Heller, however, was no doctrinaire expansionist. After leaving office in 1964, he saw clearly the danger of resurgent inflation in an overheated economy and tried vainly to persuade Lyndon Johnson to raise taxes again to pay for the Viet Nam War. Though he lost that round -- and had to watch while war-driven inflation soared -- he retained his influence as a professor, an inveterate witness before congressional committees and a counselor to Democratic politicians.
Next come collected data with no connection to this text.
Computed properties of V10NbW (C2/m)

This crystal was derived from V5W (Cmmm) by replacing 50% of the W by Nb in an ordered pattern.

How was it computed?
The DFT code relaxed the cell in r2SCAN, with the DFT code's soft PAW datasets, plane waves to 500 eV, Gaussian smearing of 0.1 eV. A copy was also relaxed with the hybrid HSE06, PBEsol and the machine-learned potential PET-OMAD-S.

Computing times, on virtual CPUs of a shared AMD EPYC server
Method | k-points | One run
r2SCAN | 7×7×5 | 88 s on 1 CPU
PBEsol | 7×7×5 | 65 s on 1 CPU
r2SCAN+SOC | 7×7×5 | 86 s on 4 CPUs
HSE06 | 7×7×5 | 82 s on 8 CPUs
HISS | 7×7×5 | 88 s on 8 CPUs
PET-OMAD-S | n/a | under 1 s on 1 CPU
One run is the wall time to compute the 12-atom cell from scratch, at fixed geometry with those k-points, plus any analysis of its bands, orbitals and charges, which differs between methods.

r2SCAN: This metal's shear constants change too much with the k-mesh or smearing to give. HSE06 tends to make a metal's bands too wide and its moments too large, so a GGA is often nearer to measurement. The density of states is a broadened average over interpolated bands, and can be 20% or more from the value at the Fermi level itself.

Where are the atoms?
Monoclinic, C2/m (No. 12), with a = 8.547 Å, b = 6.062 Å, c = 6.780 Å, β = 108.4°
V 4e (1/4, 1/4, 0), 8j (0.086, 0.253, 0.343), 4i (0.165, 0, 0.658), 4i (0.336, 0, 0.343)
Nb 2a (0, 0, 0)
W 2b (0, 1/2, 0)

What is known of its stability?
At 0 K, PBEsol finds no imaginary vibration at the zone centre.

What does the calculation predict?
Property | r2SCAN | HSE06 | PBEsol | PET-OMAD-S
Formation energy (eV/atom) | 0.004 | 0.001 | 0.003 | 0.006
Volume per atom (Å³) | 13.89 | 13.71 | 13.57 | 13.56
Bulk modulus (GPa) | 199 | n/a | 204 | 171
Density of states within 0.4 eV of E_F (states/eV per atom) | 1.44 | 1.07 | 1.48 | n/a
Shear modulus (GPa) | n/a | n/a | 49 | 19
Debye temperature from elasticity (K) | n/a | n/a | 350 | 217

It has no band gap in r2SCAN, and the states at the Fermi level are mainly V d. It has none in HSE06 or HISS either.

InGaAl2Se6 (Pm)

InGaAl2Se6 was modelled from InGaAl2O6 (Pm; itself made from Al2O3 by substitution) by replacing O by Se.

Method
The geometry is from PBEsol (Quantum ESPRESSO, 50 Ry cutoff) under symmetry constraints. Single-point runs followed with the hybrid PBE0@PBE (GPAW) and r2SCAN (GPAW). Values from the machine-learned potential MACE-MPA-0 follow a separate relaxation.

Computing times, on virtual CPUs of a shared server
Method | k-points | One run
PBEsol (Quantum ESPRESSO) | 5×7×2 | not given
r2SCAN (GPAW) | 5×7×2 | 5.3 min on 6 CPUs
PBE0@PBE (GPAW) | 3×4×1 | 76 s on 4 CPUs
MACE-MPA-0 | n/a | under 1 s on 1 CPU
One run is the wall time to compute the 10-atom cell from scratch, at fixed geometry with those k-points, plus any analysis of its bands, orbitals and charges, which differs between methods.

The cell's proportions changed by 37% as it relaxed.

Structure
The crystal is monoclinic (Pm). Its primitive cell in POSCAR format:
InGaAl2Se6
1.0
6.1224 0 -0.0025
0 3.8309 0
-0.0293 0 10.9902
Se Al Ga In
6 2 1 1
Direct
0.8802 0.5 0.3108
0.795 0 0.9838
0.8159 0 0.6577
0.3562 0 0.1643
0.3168 0.5 0.8522
0.2916 0.5 0.5274
0.5657 0.5 0.6744
0.0665 0 0.8358
0.9601 0 0.176
0.4521 0.5 0.3177

Al has 4 Se at 2.33 to 2.48 Å; In has 4 Se at 2.51 to 2.62 Å; Ga has 4 Se at 2.34 to 2.47 Å.

Stability
At 0 K, MACE-MPA-0 finds no imaginary vibration in a supercell of 80 atoms.

Properties
Property | Method and value
Band gap (eV) | PBEsol gives 0.76, PBE0@PBE gives 2.48, r2SCAN gives 1.27
Formation energy (eV/atom) | PBEsol gives −0.624, MACE-MPA-0 gives −0.680
Volume per atom (Å³) | PBEsol gives 25.78, MACE-MPA-0 gives 27.68
Bulk modulus (GPa) | MACE-MPA-0 gives 24

In PBEsol the gap is direct; the valence edge is mainly Se p.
Orthorhombic Au2SbTe from first principles

Au2SbTe was built from Cu2SbTe (Amm2) by replacing Cu by Au.

We optimised the atoms and lattice with plane-wave PBEsol, keeping the symmetry. For comparison we relaxed it with the hybrid HSE06.

Computing times, on virtual CPUs of a shared AMD EPYC server
Method | k-points | One run
PBEsol | 9×10×10 | 60 s on 1 CPU
r2SCAN | 9×10×10 | 86 s on 1 CPU
HSE06 | 7×8×8 | 68 s on 6 CPUs
One run is the wall time to compute the 4-atom cell from scratch, at fixed geometry with those k-points, plus any analysis of its bands, orbitals and charges, which differs between methods.

The plasma energy is the unscreened one, from the bands' slopes on the Fermi surface, which was sampled on a fine grid of its own, and not on the k-mesh. It is not the plasmon's energy, which is shifted by transitions between bands. Among metals that have been measured, Drude fits to optical data mostly come within 10% of such values for simple and noble metals. They are up to about 40% lower for transition metals and their compounds, and lower still for strongly correlated ones. The mean over directions is a root mean square. Spin-orbit coupling can matter with Au: in tests on metals with 5d elements, it lowered the plasma energy by 5% typically and 17% at most. The product ρλ of resistivity and mean free path follows from the Fermi surface alone, which was sampled on a fine grid of its own, and not on the k-mesh. It assumes one mean free path λ for all electrons, and gives neither ρ nor λ by itself. The smaller it is, the less resistivity a thin film's or wire's surfaces add. As a guide to real films it is rough: among metals that have been measured, fits to resistivity against thickness match it for some, and are larger for most, at times tenfold. The mean over directions is a harmonic one. Spin-orbit coupling can matter with Au: in tests on W and Pt, it raised ρλ by 10 to 25%. HSE06 tends to make a metal's bands too wide and its moments too large, so a GGA is often nearer to measurement.

Method | Formation energy (eV/atom) | Volume per atom (Å³) | Drude plasma energy (mean over directions), in eV | Resistivity times mean free path, ρλ (mean over directions), in 10⁻¹⁶ Ω m²
PBEsol | −0.018 | 23.46 | 5.76 | 12.8
HSE06 | 0.020 | 24.73 | n/a | n/a

It has no band gap in PBEsol. It has none in HSE06 either.

At 0 K, the machine-learned potential MACE-MPA-0 finds a vibration that is very soft or unstable.

{"space_group": "Amm2 (No. 38)", "abc_angstrom": [4.513, 5.598, 7.426], "angles": [90, 90, 90], "sites": [["Au", "2a", 0, 0, 0.0236], ["Au", "2b", 0.5, 0, 0.8046], ["Sb", "2a", 0, 0, 0.6023], ["Te", "2b", 0.5, 0, 0.2364]]}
Monoclinic Cs3Nb2S11 from first principles

Cs3Nb2S11 was built from K3Nb2S11 (C2/c) by replacing K by Cs.

Method
PBEsol: plane-wave DFT (our DFT code), gave the structure
HSE06: hybrid DFT (our DFT code), at the PBEsol geometry
PET-OMAD-S: machine-learned potential, relaxed for itself

Computing times, on virtual CPUs of a shared AMD EPYC server
Method | k-points | One run
PBEsol (our DFT code) | 3×2×3 | 88 s on 8 CPUs
r2SCAN (VASP) | 3×2×3 | not given
mTASK (VASP) | 3×2×3 | not given
DSH (our DFT code) | 2×1×2 | 2.6 min on 8 CPUs
HSE06 (our DFT code) | 2×2×2 | 85 s on 12 CPUs
PET-OMAD-S | n/a | under 1 s on 1 CPU
One run is the wall time to compute the 64-atom cell from scratch, at fixed geometry with those k-points, plus any analysis of its bands, orbitals and charges, which differs between methods. One run of DSH (our DFT code) leaves out the run for its permittivity. Semilocal runs correct the energies, forces and stresses of HSE06 (our DFT code) for a coarse k-mesh, and a single run's time leaves them out.

The formation energy's elemental references include the S8 molecule. The HSE06 k-mesh is coarse, which can put its gap about 0.05 eV off.

Structure
The crystal is monoclinic, C2/c (No. 15), with a = 36.383 Å, b = 8.293 Å, c = 12.712 Å, β = 98.8°. Its sites are S 8f (0.1643, 0.077, 0.0408), 8f (0.0539, 0.685, 0.0645), 8f (0.1321, 0.564, 0.0411), 8f (0.0466, 0.011, 0.3531), 8f (0.2347, 0.143, 0.5021), 8f (0.3166, 0.025, 0.5096), 8f (0.0436, 0.439, 0.4216), 8f (0.1195, 0.049, 0.5826), 8f (0.1428, 0.131, 0.3588), 8f (0.1120, 0.312, 0.2727), 8f (0.3024, 0.263, 0.2569); Cs 8f (0.3869, 0.218, 0.1752), 8f (0.2104, 0.345, 0.2450), 8f (0.0341, 0.196, 0.0907); Nb 8f (0.0857, 0.205, 0.4225), 8f (0.1766, 0.214, 0.5702).

Properties
Property | Method and value
Band gap (eV) | PBEsol gives 1.49, HSE06 gives 2.42
Formation energy (eV/atom) | PBEsol gives −0.932, PET-OMAD-S gives −0.924
Volume per atom (Å³) | PBEsol gives 29.62, PET-OMAD-S gives 29.79
Bulk modulus (GPa) | PBEsol gives 11, PET-OMAD-S gives 10

In PBEsol the gap is nearly direct; the valence edge is mainly S p; the conduction edge is mainly Nb d and S p. The hybrid DSH in our DFT code disagrees on the band gap, giving 3.26 eV.

Stability
At 0 K, PBEsol finds no imaginary vibration at the zone centre.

A native of Buffalo, the tall (6 ft. 4 in.) Heller earned his Ph.D. at the University of Wisconsin and got his first exposure to Government as a Treasury Department economist during World War II. Throughout his career, Heller showed a genius for putting economic analysis into simple terms. He was the first to speak of "fine-tuning" the economy, and in January he described the current expansion as "halting, hesitant and haunted" by budget and trade deficits. Another trademark was his gentle wit, which often turned self-mocking. While serving in Kennedy's Camelot, he chided the public for its "Puritanical" belief in rigidly balanced budgets. When that gave rise to a classic wisecrack, "I'd rather be a Puritan than a Heller," no one repeated the gibe more happily or laughed harder than Walter. The self-deprecation, however, could not disguise his contributions. Says Paul Samuelson, the Nobel laureate who recommended him to Kennedy: "The American economy, no matter where it goes from here, is permanently different because of the Camelot years and the changes Walter helped make."